Religion on TV: It Has to be a Choice

Blitz Magazine

I’m watching a murder mystery on 48 Hours. Suddenly, the show is interrupted by a sickly-looking man in a grey suit telling me that I should read the Bible. Then he reads a passage from the Bible, which explains why I’m supposed to read the Bible.

I realize that I’m watching 48 Hours on NowTV, a newly-created Canadian ‘family values’ station. I check the listings and find that 48 Hours is also on the American channel. I switch to the CBS channel; same signal. The grey man is still there, telling viewers to read the Bible.

I change the channel. Get NBC. Dateline. The subject is the latest sex abuse scandal to hit the Catholic Church. I watch a woman state that, for 10 years, she complained to her diocese executives about a priest who, she knew, was abusing boys. When asked why she simply didn’t call the police, she said that the priests told her not to.

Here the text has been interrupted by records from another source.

Simulation summary

MgCd2Zn6 (C2/m, monoclinic) by r²SCAN => Cd-site bond length averaged over the 11 nearest neighbours 2.907 angstrom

Simulation summary

Q: What does r2SCAN+SOC give for In2GaAlAs3P in Cm (-2% (001) biaxial strain)?
A: The cell volume per atom is 24.2 Å³ per atom.

Q: What does SOGGA11 give for SrIn5 in P6/mmm?
A: The cell volume per atom is 30.2 Å³ per atom.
Ga2STe2 (Imm2), at 6 GPa by LDA (remark: doubtful) => orientationally averaged electronic relative permittivity εr,∞ 10.58, directionally averaged long-wavelength refractive index 3.253
C6NbSi5 (P3m1, No. 156) by PBEsol => enthalpy of formation -0.10 eV/atom
AuPd3 (I4/mmm, No. 139), at 8 GPa by PBEsol (remark: without LO-TO splitting) => highest-frequency Γ mode without LO–TO splitting 231 cm⁻¹
CsCuK4O2Se (P4/mmm, No. 123) by r2SCAN => frequency of the lowest Γ-point optical mode (negative values denote imaginary frequencies) 51.71 cm⁻¹, orientationally averaged electronic relative permittivity εr,∞ 3.196, directionally averaged long-wavelength refractive index 1.788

1. β-Ga2O3 (100) [C2/m]: r2SCAN VBM depth below vacuum 7.31 eV
2. MgZrO3 (11-20) [R3c]: r2SCAN VBM depth below vacuum 6.87 eV
3. zinc-blende GaP [F-43m], (110) surface: r²SCAN+rVV10 VBM depth below vacuum 5.55 eV [measured: ionisation energy = 5.98 eV (single crystal, (110) face, 1x1 surface)]
4. rock-salt BaO (001) [Fm-3m]: r2SCAN VBM depth below vacuum 3.21 eV [measured: BaO (Fm-3m): ionisation energy = 5 eV (photoemission threshold)]
5. Ca3Lu4O9 (01-12) [R32]: r2SCAN VBM depth below vacuum 4.66 eV
6. BaSnS3 (011) [Pnma]: r²SCAN+rVV10 VBM depth below vacuum 5.63 eV
7. Zn2SiO4 (110) [I-42d]: r2SCAN VBM depth below vacuum 7.92 eV
8. Lu4Mg3O9 [R32], (10-17) surface: r2SCAN VBM depth below vacuum 5.63 eV
9. AgAlTe2 [I-42d], (110) surface: r2SCAN VBM depth below vacuum 5.62 eV
10. tetradymite-type Bi2TeSe2 (0001): r²SCAN+D4 VBM depth below vacuum 5.90 eV
11. Zn2GaO2N (10-10) [P6_3mc]: r²SCAN+rVV10 VBM depth below vacuum 5.26 eV
12. CaGa4O7 (111) [C2/c]: r2SCAN VBM depth below vacuum 6.32 eV
13. SrGa2Si2O8 (010) [Pnma]: r2SCAN VBM depth below vacuum 7.24 eV
14. tetragonal NaNbO3 (101) [P4/mbm]: r2SCAN VBM depth below vacuum 6.92 eV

First-principles data

HSE06 gives a neutral Ga-on-Li antisite (site 1 of 2) in Li2InGaSe4 (I-4) (40-atom cell, from the pure elements) (remark: doubtful: it includes the strain energy of another functional's geometry) a defect formation enthalpy ΔHf of 3.2 eV.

Calculated properties

* tetragonal Sc$_{4}$As$_{2}$PSe (P4/mmm): MS-PBEl V/N 20.4 Å³/atom
* orthorhombic Zr$_{2}$BC (Cmcm), lattice parameters set to Zr$_{2}$BN values: DFT-r2SCAN mean nearest-neighbour distance 2.162 Å, average C-site bond length (6 nearest neighbors) 2.306 Å
* rhombohedral ScInS$_{2}$ (R$\bar{3}$m): DFT-PBEsol stiffness matrix element C33 110.8 GPa, stiffness matrix element C44 28.48 GPa, Poisson's ratio from the Hill-averaged bulk and shear moduli 0.258, speed of sound (longitudinal, polycrystalline) 4.733 km s⁻¹, polycrystalline shear wave velocity 2.704 km s⁻¹, elastic Debye temperature θ$_{D}$ 321.1 K
* monoclinic C$_{3}$H$_{3}$BrN$_{2}$O$_{3}$ (P2$_{1}$/m): rVV10 formation energy per atom -0.15 eV per atom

Calculated properties

formula	case	theory	remark	result
gas-phase reaction Hf(CH3)2Cp2 + cyclo[NHSiH2NHSiH2] → Hf(cyclo[NSiH2NHSiH2])(CH3)2Cp + CpH	second reactant: a molecular model of a silazane ring of two Si; surface modeled: silicon nitride	PW6B95-D3(BJ)//ωB97X-D3(BJ)	not checked against measurements; a structure keeps a stray imaginary mode	activation enthalpy at 298 K relative to the separated reactants on the singlet surface 123.0 kJ mol⁻¹
gas-phase reaction TeH(OEt) → TeH2 + MeCHO	-	ωB97M(2)//PBE0-D3(BJ)	not checked against measurements	enthalpy of activation at 298 K (one step) 257.1 kJ mol⁻¹
metathesis reaction Si(CH3)4 + AlH3 → SiH(CH3)3 + AlH2(CH3) in the gas phase	-	CCSD(T)//ωB97X-D3(BJ)	not checked against measurements	activation enthalpy at 298 K relative to the separated reactants on the singlet surface 93.4 kJ mol⁻¹
gas-phase protolysis SiH3N(CH3)2 + CH3OH → SiH2(N(CH3)2)(OCH3) + H2	-	PBE0-D3(BJ)//ωB97X-D3(BJ)	the same calculation in ωB97M-V missed its lab check on activation energies	activation enthalpy at 298 K relative to the separated reactants on the singlet surface 101.0 kJ mol⁻¹
gas-phase reaction Al(C2H5)2(acac) → Al(CH3C(O)CHC(CH2)O)(C2H5) + C2H6	acac: acetylacetonate	ωB97M(2)//PBE0-D3(BJ)	the same calculation in ωB97M-V missed its lab check on main-group barriers	activation enthalpy at 298 K (one step) 226.1 kJ mol⁻¹
metathesis reaction SiCl(CH3)3 + Al(CH3)3 → Si(CH3)4 + Al(CH3)2Cl in the gas phase	-	ωB97M-V//ωB97X-D3(BJ)	not checked against measurements	activation enthalpy at 298 K relative to the separated reactants on the singlet surface 88.0 kJ mol⁻¹
gas-phase reaction TaF4(NEtMe) → TaF4(NHMe) + C2H4	-	CCSD(T)//PBE0-D3(BJ)	not checked against measurements	enthalpy of activation at 298 K (one step) 292.6 kJ mol⁻¹
gas-phase reaction Hf(OiPr)4 → HfH(OiPr)3 + Me2CO	-	r2SCAN-D4//PBE0-D3(BJ)	not checked against measurements; the saddle lies below the separated products	enthalpy of activation at 298 K (one step) 174.8 kJ mol⁻¹
the gas-phase reaction GeH3(NEtMe) → GeH2 + HNEtMe	-	r2SCAN-D4//PBE0-D3(BJ)	not checked against measurements	enthalpy of activation at 298 K (one step) 193.7 kJ mol⁻¹
gas-phase reaction Zn(C2H5)2 + HCOOH → Zn(C2H5)(HCOO) + C2H6	-	ωB97M-V//ωB97X-D3(BJ)	this method missed its lab check on activation energies	activation enthalpy at 298 K relative to the separated reactants on the singlet surface -4.4 kJ mol⁻¹
gas-phase reaction RuCl3 + H2 → RuHCl2 + HCl	-	ωB97M(2)//PBE0-D3(BJ)	not checked against measurements; oxidative addition wasn't searched	HTS − ΣH(separated reactants) at 298 K, one step 57.0 kJ mol⁻¹
gas-phase reaction AlH2(tBu) → AlH + isobutane	-	ωB97M-V//PBE0-D3(BJ)	not checked against measurements	enthalpy of activation at 298 K (one step) 240.2 kJ mol⁻¹; Gibbs activation energy of the one-step reaction at 298 K and 1 bar 244 kJ mol⁻¹; Gibbs activation energy of the one-step reaction at 500 K and 1 bar 246 kJ mol⁻¹; Gibbs activation energy of the one-step reaction at 700 K and 1 bar 248 kJ mol⁻¹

I change the channel. I get a re-run of a recent news conference held by the local Anglican archdiocese. The British Columbia government is currently conducting a referendum to allow the public to voice its opinion on how aboriginal land treaties should be settled. The Anglican Church, which has much to answer for as far as treatment of aboriginals is concerned (and knows it), has told its flock to vote ‘no’ on all of the referendum questions.

The maxim that there absolutely must be a clear separation between Church and State is as true today as it was hundreds of years ago, when it was first enshrined in democratic processes. Religions are not supposed to tell us what to do. They are based on philosophy, faith, superstition and folklore. The priests, ministers, pastors etc., are supposed to present the ideals of their religious affiliations to accepting members of their congregations, and use those mores to offer guidance, when it is requested.

Politics, while also ideological, is fact-based. It follows the laws of economics and geography, and the facts of history. It reacts to reality. It creates reality. It provides reasonably workable frameworks within which we co-exist. And the people put in office to make the decisions which form these frameworks are elected by independent, free-thinking individuals.

What politicians and clergy do share is power over society—power that is granted to them by those they serve. It is, therefore, essential that there be reportage on how their actions affect us. The two institutions should be completely open to journalistic scrutiny, but neither institution can be allowed to fill the airways with dogma. I may have been watching some mindless ‘news’ show, which will in no way enhance my intellectual or spiritual life, but that’s my business. I am allowed to watch anything I like, and at no time did I consent to be interrupted by some guy spouting scriptural samplings.

Religion has caused must distress and bloodshed over the centuries. In my lifetime, it’s been Northern Ireland, Israel/Palestine, the American Religious Right, Muslim Fanaticism. When religion ceases to offer solace and guidance and begins to dictate the thoughts and actions of its adherents, it can do tremendous damage to society as a whole. Ferocious, irrevocable harm.

I’ve always been relieved that Canadians, while being free to practice any religion of their choosing, have also always been able to keep religion in perspective. That religion has never been allowed to force its way into our homes. That if we didn’t feel like being preached at, or hit up for money in the name of God, we could just change the channel.

Religious programming has always been there, always freely available to anyone who wants it. But, much more importantly, it has always been avoidable by those who wish to conduct their spiritual practices in the privacy of their own heads. In has to stay that way.